B's band changed my life. I decided right then and there that I had to leave St. Louis and live in New York City where all these bad musicians were . . .

. . . I've come close to matching the feeling of that night in 1944 in music, when I first heard Diz and Bird, but I've never quite got there. I've gotten close, but not all the way there. I'm always looking for it, listening and feeling for it, though, trying to always feel it in and through the music I play every day. I still remember when I was just a kid, still wet behind the ears, hanging out with all these great musicians, my idols even until this day. Sucking in everything. Man, it was something.

 

-Miles Davis (The Autobiography of Miles Davis, with Quincy Troupe)

 

Vaughn Monroe and Billy Eckstine (1914-1993) are both best known as vocalists. But like Vaughn Monroe, Billy Eckstine also played the trumpet and valve trombone and was famous for his exacting musicianship. “I was a singer but I always thought of myself as a musician,” Eckstine explained to writer Stanley Dance. Eckstine first gained recognition in the late 30’s and early 40’s as the vocalist with Earl “Fatha” Hines’s band, recording the first of several versions of his blues classic, “Jelly, Jelly.” Eckstine formed his own band in 1944, luring both Dizzy Gillespie and Charlie Parker away from Hines.

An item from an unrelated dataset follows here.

Calculated properties

Compound; Symmetry; Case; Functional; Calculated electronic band gap [eV]
Fe3CoPtNi; P3m1; ε_biax = -2.25% in the (0001) plane, all other strains zero; DFT (PBEsol); 0.0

Before Eckstine’s band broke up in 1947, it featured many of the most influential jazz players of the time, including Miles Davis, Kenny Dorham, Dexter Gordon, Fats Navarro, Oscar Pettiford, Sonny Stitt and Sarah Vaughn. It was one of the first big bands to perform the new, revolutionary style of jazz that later became known as bebop. Many staples of the later Dizzy Gillespie Big Band, including “Cool Breeze,” “Good Bait,” “Oop Bop Sh-Bam,” and “Our Delight,” received their first performances in Billy Eckstine’s ensemble. Unfortunately, the start of the Eckstine Band coincided with the AFM musicians’ strike/recording ban of 1942-1944. So, the band that Miles Davis heard in St. Louis was never recorded. But the legendary Eckstine band will go down in jazz history as one of the most fruitful and significant bands of all time.